TASK DIRECTIONS:
Using the column on Christian joy, give short answers to these:
(a) How many parts does the series on the Plan of Life have?
(b) Through which three things is the Plan of Life meant to facilitate a continual encounter with God?
(c) What are the various good habits said to be the consequence of?

EXERCISE PASSAGE:
Fr. Roger J. Landry
Putting into the Deep
August 28, 2015
We come to the penultimate article in this 32-part series on the Plan of Life. Next week I’ll give a synthesis of what we’ve looked at over the course of the past eight months, but today I want to focus on what should be both a fruit of living all parts of the Plan of Life as well as a specific component in its own right of any Christian game-plan toward holiness: Christian joy and cheerfulness.
Christian joy is, first, a gift and consequence of living a Plan of Life well. The Plan of Life is meant to facilitate a continual encounter with God through prayer, the Sacraments and charity, from the time of the Heroic Moment and Morning Offering at the beginning of the day to our General Examination at day’s end. And when we maintain a vivid awareness of the presence of God accompanying us, loving us, and strengthening us, it’s hard not to be joyful.
But at the same time, we have to work at being joyful. Joy is a fruit of various good habits, which are themselves the consequence of repeated good thoughts and deeds.

DATASET EXCERPTS:
Computed values

[rev-vdW-DF2//r²SCAN+rVV10] α-cristobalite SiO₂(101) with 4.9 single Si-OH groups per nm², reaction O-H* + SiMe3(NEt2) → O-SiMe2(NEt2)* + CH4 (first ligand exchange), cell cross-section 1.63 nm² parallel to the surface (remark: not checked against measurements): precursor-state adsorption energy before reaction (negative = bound) = -0.88 eV, energy change on going from the separated reactants to the separated products = -1.70 eV, E_rxn at the most stable site found (separated products vs. separated reactants) = -1.96 eV, reaction energy from separated reactants to adsorbed products, before desorption = -1.89 eV, product desorption energy = 0.18 eV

{"compound": "gaseous GeCl3(O2CH)⁺", "system": "doublet, cation of: trichloro(formato)germane", "method": "ωB97X-D3(BJ)", "Hirshfeld charge on the Ge atom [e]": 0.56, "least positive Hirshfeld charge on one Cl atom [e]": 0.02, "most positive Hirshfeld charge on one Cl atom [e]": 0.12, "Hirshfeld charge on the formato ligand [e]": 0.28, "Hirshfeld spin population on the Ge atom": 0.01, "lowest Hirshfeld spin population on one Cl atom": 0.00}
{"compound": "gaseous GeH3Br⁺", "system": "doublet, cation of: bromogermane", "method": "ωB97X-D3(BJ)", "Hirshfeld charge on the Ge atom [e]": 0.50, "Hirshfeld charge on each H atom [e]": 0.02, "Hirshfeld charge on the Br atom [e]": 0.45, "Hirshfeld spin population on the Ge atom": 0.02, "Hirshfeld spin population on each H atom": 0.03, "Hirshfeld spin population on the Br atom": 0.94}
{"compound": "gaseous GeFCl", "system": "name: chlorofluorogermylene", "method": "ωB97X-D3(BJ)", "Hirshfeld charge on the Ge atom [e]": 0.45, "Hirshfeld charge on the F atom [e]": -0.25, "Hirshfeld charge on the Cl atom [e]": -0.19}
{"compound": "gaseous Ge(SH)3⁺", "system": "singlet, cation of: tris(sulfanyl)germanium", "method": "ωB97X-D3(BJ)", "Hirshfeld charge on the Ge atom [e]": 0.48, "Hirshfeld charge on each sulfanyl ligand [e]": 0.17}
{"compound": "gaseous GeF(NH2)2⁺", "system": "singlet, cation of: diamidofluorogermanium", "method": "ωB97X-D3(BJ)", "Hirshfeld charge on the Ge atom [e]": 0.87, "Hirshfeld charge on the F atom [e]": -0.14, "Hirshfeld charge on each amido ligand [e]": 0.14}
{"compound": "gaseous GeO(OH)⁻", "system": "singlet, anion of: hydroxooxogermanium", "method": "ωB97X-D3(BJ)", "Hirshfeld charge on the Ge atom [e]": -0.01, "Hirshfeld charge on the lone O on the central Ge [e]": -0.64, "Hirshfeld charge on the hydroxo ligand [e]": -0.35}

First-principles data

Formula; Symmetry; Case; Theory; Result
ordered PdSi0.5Ge0.5; Pmc21; superlattice with 1/1 periodicity; GGA-PBEsol; "D_calc 8.553 g/cm³; mean nearest-neighbour (NN) spacing 2.453 Å; lattice parameter a 3.519 Å; unit-cell parameter b 6.154 Å; cell length c 5.623 Å; average nearest-neighbor distance around Ge (CN = 8) 2.620 Å"
CoGe2Ni2PdSi2; Pm; superlattice with 1/1 periodicity; GGA-PBEsol; "D_calc 7.713 g/cm³; mean nearest-neighbour (NN) spacing 2.321 Å; lattice parameter a 5.336 Å; unit-cell parameter b 3.328 Å; cell length c 5.870 Å; conventional unit-cell parameter β 90.36 °"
| Crystal | Symmetry | Case | Functional | Remark | Result |
|---|---|---|---|---|---|
| Mo1 N2 V1 | P-3m1 | under biaxial strain of -1.5% in the (0001) plane | LDA | - | density of states within about 0.2 eV of the Fermi level 0.447 states/eV per atom; mean Fermi velocity 5.227 10⁵ m/s |
| Rh1 Ru1 | R-3m | - | r2SCAN | - | density of states within about 0.2 eV of the Fermi level 0.963 states/eV per atom; mean Fermi velocity 6.591 10⁵ m/s |
| Hf1 N2 Nb1 | P-6m2 | - | RPBE | - | density of states within about 0.2 eV of the Fermi level 0.343 states/eV per atom; mean Fermi velocity 4.623 10⁵ m/s |
| SrNbSbS6 | P312 | - | LDA | doubtful | density of states within about 0.2 eV of the Fermi level 0.100 states/eV per atom |
| Au1 Cu1 Sn2 | P-6m2 | (0001)-plane biaxial strain: +1.6%, cell clamped out of plane | RPBE | - | density of states within about 0.2 eV of the Fermi level 0.365 states/eV per atom |
| Ga1 In1 S3 | I4/mcm | - | PBEsol | doubtful | density of states within about 0.2 eV of the Fermi level 0.225 states/eV per atom |
| C1 Sn7 | P3m1 | - | PBEsol | doubtful | density of states within about 0.2 eV of the Fermi level 0.335 states/eV per atom |
| Ta2NbSi6 | C222 | +6.75% shear strain between [100] and [001] | PBE | - | density of states within about 0.2 eV of the Fermi level 0.379 states/eV per atom; energy relative to the unstrained cell 28.83 meV/atom; shear stress 9.142 GPa |
| B1 YSb | - | in the YBi lattice | revPBE | - | density of states within about 0.2 eV of the Fermi level 0.140 states/eV per atom |
| VNbN2 | Pmm2 | - | revPBE | - | density of states within about 0.2 eV of the Fermi level 0.133 states/eV per atom |
| Pd1 Se1 Te1 | P3m1 | - | optB88-vdW | - | density of states within about 0.2 eV of the Fermi level 0.453 states/eV per atom; mean Fermi velocity 5.860 10⁵ m/s |
| C3 Hf2 N1 Ti2 | R-3m | -3% uniaxial deformation along [0001] | PBE | - | density of states within about 0.2 eV of the Fermi level 0.152 states/eV per atom; energy relative to the unstrained cell 14.30 meV/atom; uniaxial stress, positive in tension -13.43 GPa |
| Ge2 Si5 Sn3 | R3m | - | r2SCAN | doubtful | density of states within about 0.2 eV of the Fermi level 0.115 states/eV per atom |
| hcp Rh | - | - | r2SCAN | - | density of states within about 0.2 eV of the Fermi level 1.625 states/eV per atom |
| C1 N3 Nb4 | P3m1 | - | PBE | - | density of states within about 0.2 eV of the Fermi level 0.420 states/eV per atom |
| Nb1 Re1 S2 Se2 | P-6m2 | under biaxial strain of -3% in the (0001) plane | LDA | - | density of states within about 0.2 eV of the Fermi level 0.805 states/eV per atom |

DFT results

| formula | space group | system | functional | remark | result | experimental value |
|---|---|---|---|---|---|---|
| Bi$_3$LaS$_6$ | P2$_1$/m | neutral vacancy on the La sublattice, La-rich growth conditions | r²SCAN+rVV10 | - | E$_f$ 8.62 eV | - |
| CsS$_2$Tm | R$\bar{3}$m | Cl replacing S, under the most favorable growth conditions for the defect | r²SCAN+rVV10 with HSE06 band edges | - | ΔE$_f$(q = +1) with the Fermi energy at the VBM -1.90 eV; ΔE$_f$(q = 0) with the Fermi energy at the VBM 1.06 eV | - |
| B-tantalum pentoxide | C2/c | Ru replacing Ta | r²SCAN with HSE06 band edges | further charges may be stable | (2+/1+) defect level above the top of the valence band 1.05 eV; (2+/1+) defect level below the bottom of the conduction band 3.64 eV; (1+/0) defect level above the top of the valence band 1.35 eV; (1+/0) defect level below the bottom of the conduction band 3.34 eV; (0/1-) defect level above the top of the valence band 2.61 eV; (0/1-) defect level below the bottom of the conduction band 2.09 eV | - |
| (100) cubic barium stannate surface | - | BaO termination above SnO$_2$, from the bulk band edges | r2SCAN | - | electron affinity (EA) 2.43 eV | BaSnO3 (Pm-3m): electron affinity 3.91 eV |
| B8 magnesium telluride | - | N replacing Te | HSE06 | further charges may be stable | (1+/1-) defect level above the top of the valence band 0.03 eV; (1+/1-) defect level below the bottom of the conduction band 1.48 eV | - |
| GaNi$_2$SbTi$_2$ | I$\bar{4}$2d | Sn replacing Sb | r²SCAN with HSE06 band edges | - | (0/1-) defect level above the top of the valence band 0.04 eV; (0/1-) defect level below the bottom of the conduction band 0.67 eV | - |
| monoclinic zirconia | - | migration of the Sr$_{\mathrm{Zr}}$–V$_{\mathrm{Zr}}$ pair, q = -6 | r2SCAN | The guest and the vacancy have formal charges of one sign, so they may repel, and be kept together only by the definition | migration barrier along [0 1 0] 3.09 eV; highest saddle-point energy for solute jumps 2.38 eV; diffusion barrier in the (1 0 0) plane (upper limit) 3.42 eV; 3D migration energy E$_m$ (upper bound) 4.15 eV | - |
| marcasite FeTe2 | Pnnm | Br on Te's site | r²SCAN with HSE06 band edges | - | ZPL energy for electron capture by the +1 charge state 0.76 eV; relaxation energy for electron capture in charge state +1 0.11 eV; mean phonon energy of the q → q − 1 electron-capture transition with q = +1 26 meV; S (Huang–Rhys, lower bound) for e⁻ capture at q = +1 4.2; classical activation energy for non-radiative electron capture by a centre of charge +1 0.95 eV; emission peak energy for radiative electron capture in charge state +1 0.65 eV | - |
| AlCuHg$_2$S$_4$ | I$\bar{4}$ | Li replacing Hg, on the 2c site with fractional coordinates (0, 0.5, 0.25) | HSE06 | - | (0/1-) defect level above the top of the valence band 0.05 eV; (0/1-) defect level below the bottom of the conduction band 1.29 eV | - |
| SrCaSn2O6 | Pmn21 | neutral Sn vacancy, Sn-rich | r2SCAN | - | change in total magnetic moment 0.0 μ_B | - |
| cuprite cuprous oxide | - | Ti$_{\mathrm{i}}$ diffusion, q = +2 | r2SCAN | At the lowest form or the saddle a carrier is only weakly bound, and spreads over much of the supercell; The lowest form's or the saddle's largest moves, in the smaller cell and then in HSE06, add up to over 0.8 Å, so HSE06's value is less sure; At the highest saddle the closed shell isn't the lowest electronic state | E$_{mig}$ for 3D diffusion 0.69 eV | - |
| monoclinic hafnium oxide | P2$_1$/c | Y replacing Hf adjacent to S replacing O | HSE06 | S_O–Y_Hf(+7) may not be converged; a level of S_O–Y_Hf may be missing | net magnetic moment of the defect with charge +7 0 μ_B | - |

RESPONSE TO THE EXERCISE:
(a) 32
(b) Prayer, the Sacraments and charity
(c) Repeated good thoughts and deeds